Exercise details
In the mailing list message about colocation and ordering with live migration, which clone must start immediately before cluster-config-clone under the mandatory ordering constraints?

(Reading passage)

[ClusterLabs] Colocation and ordering with live migration

Mon Oct 10 21:15:22 CEST 2016

Thanks for all suggestions. It is really odd for me that this usecase, 
which is very basic for simple virtualization cluster, is not described 
in every FAQ out there...

It appears that my setup is working correctly with non-symmetrical 
ordering constraints:

Ordering Constraints:

   start dlm-clone then start clvmd-clone (kind:Mandatory)

   start clvmd-clone then start cluster-config-clone (kind:Mandatory)

   start cluster-config-clone then start libvirtd-clone (kind:Mandatory)

   stop vm_smartbv2 then stop libvirtd-clone (kind:Mandatory) 
(non-symmetrical)

   stop vm_smartbv1 then stop libvirtd-clone (kind:Mandatory) 
(non-symmetrical)

   start libvirtd-clone then start vm_smartbv2 (kind:Optional) 
(non-symmetrical)

   start libvirtd-clone then start vm_smartbv1 (kind:Optional) 
(non-symmetrical)

Colocation Constraints:

   clvmd-clone with dlm-clone (score:INFINITY)

   cluster-config-clone with clvmd-clone (score:INFINITY)

   libvirtd-clone with cluster-config-clone (score:INFINITY)

   vm_smartbv1 with libvirtd-clone (score:INFINITY)

   vm_smartbv2 with libvirtd-clone (score:INFINITY)

This is strange, I could swear I've tried this before without success...

It could be possible to modify VirtualDomain RA to include additional 
monitor call, which would block the agent when libvirtd does not work. 
On the other side, if VirtualDomain is able to monitor VM state without 
libvirtd, using emulator process, then it can be an obvious extension to 
issue forced stop just by killing the process. At least this could save 
us a fencing.

(End Reading passage)
(Entries supplied)

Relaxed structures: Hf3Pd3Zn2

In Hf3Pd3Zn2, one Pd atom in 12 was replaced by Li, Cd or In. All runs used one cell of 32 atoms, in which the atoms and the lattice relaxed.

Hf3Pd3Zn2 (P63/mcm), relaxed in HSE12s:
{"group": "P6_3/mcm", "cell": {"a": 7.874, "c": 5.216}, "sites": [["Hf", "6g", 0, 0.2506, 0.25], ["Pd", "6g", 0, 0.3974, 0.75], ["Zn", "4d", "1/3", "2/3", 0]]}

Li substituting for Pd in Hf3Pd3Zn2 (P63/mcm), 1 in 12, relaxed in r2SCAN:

(End Entries supplied)

Answer to the exercise
clvmd-clone